A 3×3 square is filled out with 9 positive integers such that the product of each row, column, and diagonals are equal. The sum of all 4 corners is less that 10. Find all possible configurations
In this case, a square cannot be rotated to make another one. You can repeat numbers too.
I thought of this as a systematic question, carefully writing down all possibilities, but that took way too long. Is there a faster way?

Answer 1

Every magic multiplication 3x3 square is of the form: $$\begin{bmatrix} \frac{a}{b} & abc & \frac{a}{c} \\ \frac{ab}{c} & a & \frac{ac}{b} \\ ac & \frac{a}{bc} & ab \end{bmatrix}$$ with the magic product $a^3$

If we assume all entries are integers, the square is rewritten as $$\begin{bmatrix} ac & ab^2c^2 & ab \\ ab^2 & abc & ac^2 \\ abc^2 & a & ab^2c \end{bmatrix}$$ with the magic product $a^3b^3c^3$

The sum of the corners is then $ac+ab+abc^2+ab^2c=a(1+bc)(b+c)<10$. Since $a,b,c$ must be positive integers, it follows that $1\leq a,b,c \leq 2$.

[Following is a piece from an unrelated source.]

# Output of a DFT surrogate for materials that may not exist

Within ML-r²SCAN, ThWB4 (P4/mmm) is found to have an unscreened plasma frequency of 3.82 eV. Within ML-r2SCAN+rVV10 with HSE06 band edges, As on Se's site in W7MoSe16 (P-6m2) (in the growth that favours it most) (remark: further charges may be stable) is found to have a formation energy with the Fermi level at midgap of 0.29 eV. Within ML-r2SCAN+rVV10, In$_{22}$S$_{15}$Sb$_{5}$Te$_{58}$ glass (remark: a learned potential made the glass) is found to have a Young's modulus of 24.0 GPa. Ba(BF$_{4}$)$_{2}$ (C2/m) was studied in ML-r²SCAN, where its electron effective mass equals 0.68 mₑ. the Co-Au compound CoAu (Pnma) was studied in ML-GGA-PBEsol, where its bulk resistivity at room temperature equals 7.7 μΩ-cm. Ga$_{0.33}$Si$_{0.3}$Sn$_{0.26}$Ge$_{0.11}$O$_{1.835}$ glass was studied in ML-r²SCAN (remark: a learned potential made the glass), where its DC dielectric constant equals 8.8. Within ML-r²SCAN, the (111) surface of BaSrF4 (Fm-3m) is found to have an E$_{vac}$ − E$_{VBM}$ of 7.81 eV. Mg$_{0.62}$Al$_{0.32}$Sc$_{0.06}$O$_{1.19}$ glass was studied in an ML model of a learned potential, where its density (d) equals 2.99 g/cm3. CaMg$_{2}$AsSb (P3m1) was studied in ML-r²SCAN (remark: without LO-TO splitting), where its highest-frequency Γ mode without LO–TO splitting equals 269 cm⁻¹. CsN$_{3}$Te$_{4}$ (Pca2$_{1}$) was studied in ML-r²SCAN, where its electron effective mass equals 0.72 mₑ. Within ML-HSE, a Te-on-Ba antisite defect (Te$_{\mathrm{Ba}}$) in BaCa$_{5}$Te$_{6}$ (barium calcium telluride) (C2/m) (remark: further charges may be stable) is found to have a donor level (+1/0) above E$_{v}$ of 0.42 eV. Within ML-r2SCAN+rVV10, K(110) on B-ended ReB2(0001) (rhenium diboride structure) (remark: this method failed a lab check) is found to have a work of separation of 1.23 J/m2. Co$_{15}$Ni$_{8}$B$_{6}$ (cobalt nickel boride) (Fm-3m) was studied in ML-r²SCAN, where its bulk modulus B equals 233 GPa. Within ML-r²SCAN, amorphous SiO2/HfO2 with an oxide layer of 50% Gd and 50% Sm, at 3.6×10¹⁴ cations/cm² (remark: a learned potential made the glass; this method failed a lab check; the HfO2 is largely crystalline) is found to have a threshold voltage shift ΔV$_{th}$ of -0.475 V. A (001)-oriented surface of Ag$_{7}$Hg(AsO$_{4}$)(SO$_{4}$)Te$_{2}$ (P2$_{1}$) was studied in ML-r²SCAN, where its E$_{vac}$ − E$_{VBM}$ equals 5.82 eV. Zr$_{0.73}$Te$_{0.14}$Ti$_{0.11}$P$_{0.02}$O$_{2.01}$ glass was studied in ML-r2SCAN+rVV10 (remark: a learned potential made the glass), where its Young's modulus equals 114 GPa. Within an ML model of the study of adsorption in HSE06+D4 (starting from r2SCAN's structures), a (0001)-oriented surface of Pd$_{2}$MgC (palladium magnesium carbide) (P6$_{3}$/mmc) is found to have a H adsorption energy (HSE06+D4) of -0.61 eV. A (001)-oriented surface of Ca-Pt-Hf compound Ca$_{2}$Pt$_{2}$Hf (Immm) was studied in ML-RPBE, where its RPBE-calculated adsorption energy E$_{ads}$ for OH equals -1.81 eV. A neutral Sb vacancy (V$_{\mathrm{Sb}}$) in PdSb$_{2}$O$_{6}$ (Pmna) (under antimony-rich conditions) was studied in ML-r²SCAN, where its formation energy E$_{f}$ equals 7.29 eV. Sr$_{2}$LaSbN$_{4}$ (Pmn2$_{1}$) was studied in ML-HSE, where its electronic part of the relative permittivity (ε$_{el}$) equals 5.18. Ti$_{2}$B$_{2}$O$_{7}$ (Cmc2$_{1}$) was studied in ML-r²SCAN, where its formation energy equals -2.88 eV atom⁻¹. OsPbOF$_{9}$ (P3$_{2}$21) was studied in ML-r2SCAN+rVV10, where its predicted E$_{gap}$ equals 1.35 eV. A (01-15)-oriented surface of ZnHf$_{2}$N$_{2}$Se$_{2}$ (R-3m) was studied in ML-r2SCAN+rVV10, where its E$_{vac}$ − E$_{VBM}$ equals 5.43 eV. Within ML-RPBE, a (-111)-oriented surface of MnFe$_{7}$Si$_{8}$ (manganese iron silicide) (P-1) is found to have a DFT-RPBE adsorption energy E$_{ads}$ of O of -0.70 eV.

The only valid solutions are $(a,b,c)=(1,1,1),(2,1,1),(1,2,1),(1,1,2)$ corresponding to the squares: $$\begin{bmatrix} 1 & 1 & 1 \\ 1 & 1 & 1 \\ 1 & 1 & 1 \end{bmatrix}, \begin{bmatrix} 2 & 2 & 2 \\ 2 & 2 & 2 \\ 2 & 2 & 2 \end{bmatrix}, \begin{bmatrix} 1 & 4 & 2 \\ 4 & 2 & 1 \\ 2 & 1 & 4 \end{bmatrix}, \begin{bmatrix} 2 & 1 & 4 \\ 4 & 2 & 1 \\ 1 & 4 & 2 \end{bmatrix}$$ The last two squares actually just the same square rotated. So there are 3 possible such squares. Definitely not too many to count. $$\begin{bmatrix} 1 & 1 & 1 \\ 1 & 1 & 1 \\ 1 & 1 & 1 \end{bmatrix}, \begin{bmatrix} 2 & 2 & 2 \\ 2 & 2 & 2 \\ 2 & 2 & 2 \end{bmatrix}, \begin{bmatrix} 1 & 4 & 2 \\ 4 & 2 & 1 \\ 2 & 1 & 4 \end{bmatrix}$$